The problem with our welfare state is not than it gives people handouts, but that it considers the job done with the handout. It is very poor at enabling people to live in ways that make the most of their circumstances and build their skills and capacity. Yet in places or individual circumstances where there's no immediate and realistic prospect of work, that kind of help is what's needed.

If you talk to people who live in poverty you get a very different view of what life is like. Oxfam and Church Action on Poverty have been doing so for half a dozen years using a model called the Sustainable Livelihoods Approach, and have unsurprisingly found that when you have very few material resources in life, things like a home and security and certainty of income, even if the level of income is pitifully low, become hugely important.

People make trade-offs between security and extra income because they know that losing an insecure job or their home could tip them over the edge. Stress and loss of confidence can set off a vicious spiral of mental and physical health problems that reduce the likelihood of bouncing back.

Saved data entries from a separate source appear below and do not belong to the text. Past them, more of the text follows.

- H-covered Si(001)-2×1 with unrebonded SB steps, reaction SiH3(g) + H* → SiH4(g) (abstraction by a radical) at a surface Si atom at a step's edge, 4.73 nm² cell: r2SCAN+rVV10 (remark: this method missed its lab check on barriers; a barrierless path may exist; the surface has already gained unpaired spins) activation barrier from the adsorbed state 0.26 eV, overall barrier height, largest energy difference between any state and a later, higher one, counting desorption 0.26 eV
- OH-terminated amorphous SiO2 (4.1 OH nm⁻²), MoCl5 adsorbed on a full inhibitor layer of butyltrihydroxysilane (bound by Si(nBu)(OH)3 + H* → SiC4H11O2* + H2O; 2.8 per nm²), slab cell with a surface area of 1.45 nm²: r2SCAN+rVV10 (remark: one patch of a glass that a learned potential made; the slab has a lower form) nearest-neighbour distance from the molecule's Mo to inhibitor O 2.22 angstrom, vertical distance of the precursor's Mo above the undisturbed layer's highest heavy atom -0.2 angstrom, q_Bader of the adsorbed molecule -0.10 e
- Ir (Fm-3m), H(i) migration, ignoring quantum-mechanical tunneling: r2SCAN + harmonic transition-state theory (remark: this method missed its lab check on activation energies) ratio of the diffusion coefficient of deuterium to that of hydrogen at 100 °C 2.05, ratio of the diffusion coefficient of deuterium to that of hydrogen at 400 °C 1.08, ratio of the diffusion coefficient of deuterium to that of hydrogen at 800 °C 0.85
- bare Ag(111), ordered monolayer of the thiol C4H10S (R-SH → RS* + ½ H2, R = butyl), 4.63 molecules per nm², 1 per cell: rev-vdW-DF2 (remark: without the metal adatoms that real thiolates bind) number of gauche defects in the tails 0 per cell, number of adsorbate–surface bonds averaged over the molecules 2 per molecule, mean bond length between adsorbate S and surface Ag 2.52 angstrom
- GaN(0001), with NH2 on three in four of the top Ga atoms and NH3 on the rest, after replacing 5.7 NH2 per nm² by F, 1.05 nm² cell: r2SCAN+rVV10 (remark: the polar slab has an unscreened field) broken back-bond count per simulation cell 0.0
- W(110) (clean surface), reaction Hf(NMe2)4 → Hf(NMe2)3* + NMe2* (Hf(NMe2)4 = tetrakis(dimethylamido)hafnium) at a full inhibitor layer of butyl(dimethylamino)dimethylsilane (bound by SiMe2(nBu)(NMe2) → SiC8H20N* + ½ H2; 2.0 per nm²), slab cell with a surface area of 1.48 nm²: rev-vdW-DF2//r2SCAN+rVV10 (remark: not checked against measurements) apparent activation energy relative to the separated reactants 1.98 eV, E_a from the adsorbed state 2.79 eV, ΔE_TS = E_TS(with inhibitor) − E_TS(without inhibitor), best site on each surface 4.98 eV
- bare TiN(100) vs. a-SiO2, σ(OH) = 4.1 nm⁻², initial uptake of tricarbonyl(trimethylenemethane)ruthenium after the inhibitor (dimethylamino)trimethylsilane (100 Pa; a layer with a one-molecule gap in each cell wherever it stays), p_precursor = 10 Pa: transition-state theory on r2SCAN+rVV10 (no better than guessing on published processes) (remark: this method missed its lab check on sticking probabilities; first steps on ideal surfaces, not a film's selectivity; one patch of a glass that a learned potential made; the reference surface relaxed to a lower form; the slab has a lower form; this approach missed its lab check on selectivity; uptake on SiO2 is rough) decimal log of the ratio of uptake rates on TiN(100) and on SiO2 at 150 °C 17.6
- gaseous RuFCl3, name: trichlorofluororuthenium: ωB97M-V//ωB97X-D3(BJ) (remark: a ground state's spin is unsure) lowest-energy spin multiplicity 1
- amorphous InGaZnO4 with a surface OH density of 6.9 nm⁻², F atom (bonded to Mo, and to In of the surface; one of 2 alike) of intact adsorbed MoF6, θ = 0.86 nm⁻²: r2SCAN on r2SCAN+rVV10 geometries (remark: one small patch, and a learned potential made the glass; the surface is metastable, as it has a lower form; at best metastable, as a reacted form is lower; a bond of the surface opens) ground-state partial charge on F from Bader analysis -0.70 e, Bader charge on core-ionised F, counting the hole's positive charge -0.02 e, Bader electrons gained by the adsorbate upon core-hole creation (overestimates the charge transfer) 0.20, initial-state F 1s CLS range over like atoms (max − min) 0.26 eV
- aminated m-HfO2(001) (3.8 μ-NH2/nm², 3.8 μ-OH/nm²) + 3.8 adsorbed HCl/nm², removal of one surface atom as H2O(g), A = 1.05 nm² per surface cell: r2SCAN+rVV10 (remark: not checked against measurements; a rebuilt layer, which a real surface needn't reach; an upper bound; the starting surface has a lower form) energy required for removal at the least strongly held site found, any ligands being taken from the surface 2.29 eV
- SiH3CH3 adsorbed on Si-terminated Mo3Si(110): RPBE//rev-vdW-DF2 (remark: the same calculation in rev-vdW-DF2 missed its lab check) surface binding energy of the adsorbate, E_b (negative if bound) -0.75 eV, formation energy taking CH4(g), SiH4(g) and H2(g) as reference states -0.43 eV
- indium zinc oxide (amorphous, 1 In per 3 Zn), O atom (neighbours Zn at 1.96 Å (which has 4 O), Zn at 2.01 Å (4 O), Zn at 2.12 Å (5 O), In at 2.21 Å (6 O); H at 2.19 Å; 2.19 Å from the defect) at interstitial H (charge 0; as H on metal; nearest metals Zn at 1.9 Å, Zn at 2.2 Å, Zn at 2.7 Å, Zn at 2.7 Å and Zn at 2.9 Å): LAK on r2SCAN geometries (remark: a learned potential made the glass; this form is never the stable one in HSE06) s-projected atomic spin population (PAW sphere) 0.008 electrons, n_p↑ − n_p↓ within the atomic PAW sphere 0.146 electrons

PbMgO2 (space group P4/nmm, #129)
functional: SevenNet-l3i5+D3(BJ) (machine-learned potential)
enthalpy of formation: -1.6 eV atom⁻¹

ThPb (space group R-3m, #166), (11-20) facet, 8.7 Å film
functional: LDA
remark: doubtful: it includes the strain energy of another functional's geometry
specific surface energy: 1.1 J m-2

Pb3Cd2Se5 (space group C2/m, #12), (0 1 0) facet, 9.0 Å film
functional: HSEsol
calculated direct band gap: 1.826 eV

GeC (space group P-6m2, #187), neutral C(Ge), 36-atom cell, Ge-rich
functional: LDA
remark: doubtful: it includes the strain energy of another functional's geometry
energy of formation: 1.7 eV

MgCd2ZnS2O2 (space group Amm2, #38), N(S) (next to 2 Zn), 1 in 8
functional: PBE
calculated max. energy gap near E_F: 0.877 eV
calculated energy gap between occupied and unoccupied states: 0.000 eV

NbMo2 (space group P-3m1), neutral Nb-on-Mo antisite, 27-atom cell
functional: PBEsol
average outward displacement of the defect's nearest neighbors: 0.021 Å
largest host-atom relaxation distance: 0.025 Å

tetragonal LiBO2, (1 1 0) facet, 7.4 Å film
functional: PBEsol+D3
remark: doubtful: it includes the strain energy of another functional's geometry
specific surface energy: 1.4 J m-2

NiO (space group R-3m)
functional: r2SCAN
largest atomic spin magnetic moment: 1.556 Bohr magnetons
expt.: ordered moment 1.94 μB (for Ni, 2 K, neutron powder diffraction)

VW2, (001)-oriented film, about 13 Å thick ({110} on the underlying cubic axes), with Cr for the outermost W
functional: WC
N(E) within ~0.2 eV of E_F: 0.891 states/eV per atom

TaC (space group P6_3mc, #186), neutral C(i), 32-atom cell
functional: PBEsol
N(E) within ~0.4 eV of E_F: 0.343 states/eV per atom

Ag, (0001) film, about 14 Å thick, with Fe for the outermost Ag
functional: PBE
E_vac − E_F: 4.2 eV

MgCdZn2O4 (space group P3m1, #156)
functional: HSE06@PBE
calculated bandgap: 2.0 eV

InAuS3 (space group Cc)
functional: PBE
CBM effective mass: 0.82 mₑ

hexagonal CuS, Sb(Cu) (3-fold site), 16.7% Sb
functional: LDA
remark: doubtful: the cell's symmetry or starting geometry may have kept it from a lower structure
N(E) within ~0.4 eV of E_F: 0.448 states/eV per atom

In3GaSe3S (space group P3m1, #156), Cd(Ga), under -1.6% of biaxial strain in the (0001) plane (on the ordered crystal's own axes), 1 in 4
functional: PBE+D3(BJ)
remark: doubtful
ΔE_sub: 0.9 eV

chalcopyrite CuInS2, (1 1 0) facet, 9.9 Å film
functional: PBEsol+U
electron affinity χ: 4.6 eV
expt.: CuInS2 (chalcopyrite, I-42d): electron affinity 4.04 eV

GaBP2 (space group P3m1, #156)
functional: PBEsol
remark: doubtful
average high-frequency dielectric constant: 10.50
directionally averaged long-wavelength refractive index: 3.241

TaTi3Si4 (space group Pmmm)
functional: PBEsol
lattice parameter a: 3.555 Å
lattice parameter b: 4.316 Å
c: 7.558 Å

Ba2CdAs2 (space group Cmc21)
functional: PBEsol
lattice parameter a: 4.556 Å
lattice parameter b: 17.18 Å
c: 8.033 Å
density: 5.674 g/cm³
mean nearest-neighbour distance: 2.929 Å
shortest interatomic contact: 2.721 Å
expt.: a = 4.592, b = 17.405, c = 8.053 Å (150 K, diffraction, on the paper's own axes)

TaN (space group P6_3/mmc, #194), neutral V(Ta), 36-atom cell
functional: r2SCAN
N(E) within ~0.4 eV of E_F: 0.204 states/eV per atom

GeTi2VO8 (space group Cmm2, #35), neutral Ge(Ti) (site 2 of 2), 24-atom cell
functional: PBE
average outward displacement of the defect's nearest neighbors: -0.038 Å
largest host-atom relaxation distance: 0.051 Å

Sr2VO4, (001)-oriented film, about 13 Å thick, with Ca for the outermost Sr
functional: PBEsol
mean nearest-neighbour distance: 2.076 Å
thickness between the outermost atoms: 10.18 Å
nearest-neighbour separation between a substitutional atom and the host film: 2.476 Å

FeCo2Pt3 (space group P4/mmm, #123)
functional: PBEsol
net spin moment: 1.3 μB/atom

Hf2TiGeO8 (space group Cm, #8), neutral V(Hf) (site 1 of 2), 36-atom cell
functional: PBE
calculated energy gap between occupied and unoccupied states: 0.000 eV

Cs3SF (space group Pm-3m)
functional: PBE
calculated bandgap: 1.9 eV

PdAs2 (space group I4/mmm, #139), two-dimensional (2D) nanosheet, 1 layer
functional: PBE+D3(BJ)
E_vac − E_F: 4.4 eV

CaIn2P2 (space group P6_3/mmc, #194), (11-20) facet, 4.0 Å film
functional: PBEsol
specific surface energy: 0.7 J m-2

Zr2VN3 (space group P-3m1, #164)
functional: PBE
remark: doubtful
N(E) within ~0.4 eV of E_F: 0.539 states/eV per atom

Cd2SnO4 (space group Pbam, #55), (0 1 0) facet, 14.9 Å film
functional: PBEsol
electron affinity χ: 5.4 eV

RbSn2AsBr2 (space group P-6m2, #187), S(Br), 1 in 8
functional: LDA
remark: doubtful: it includes the strain energy of another functional's geometry
ΔE_sub: 1.3 eV

TaSi3Ge4 (space group P-43m, #215)
functional: LDA
lattice parameter a: 5.607 Å

PdTa2S2Se4 (space group C2/m, #12), two-dimensional (2D) nanosheet, 1 layer
functional: PBE+D3(BJ)
energy of cleavage: 0.5 J m-2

The state doesn't have to be paternalistic or patronising in the way it provides help . The experience of the time banking movement shows how people in difficult life situations can improve their wellbeing through peer to peer networks. It's worked for people with head injuries in Hackney, mental health problems in Catford and in hostels in Cardiff. What's important is to provide the long term support and infrastructure to enable this to happen, rather than fostering an adversarial relationship that assumes claimants are trying to milk the system.

There are some signs that the government is ready to consider such approaches in its attempts to join up support for what it calls the 'most troubled' families. These initiatives are based on the understanding that it's actually better value (including better value for money) to help people manage and make the most of their lives rather than just punishing them when they fail.

The logic of support and making the most of what people have instead of judging them by what they haven't needs to replace the Poor Law mentality that is driving our welfare state into a blind alley of blame and hostility.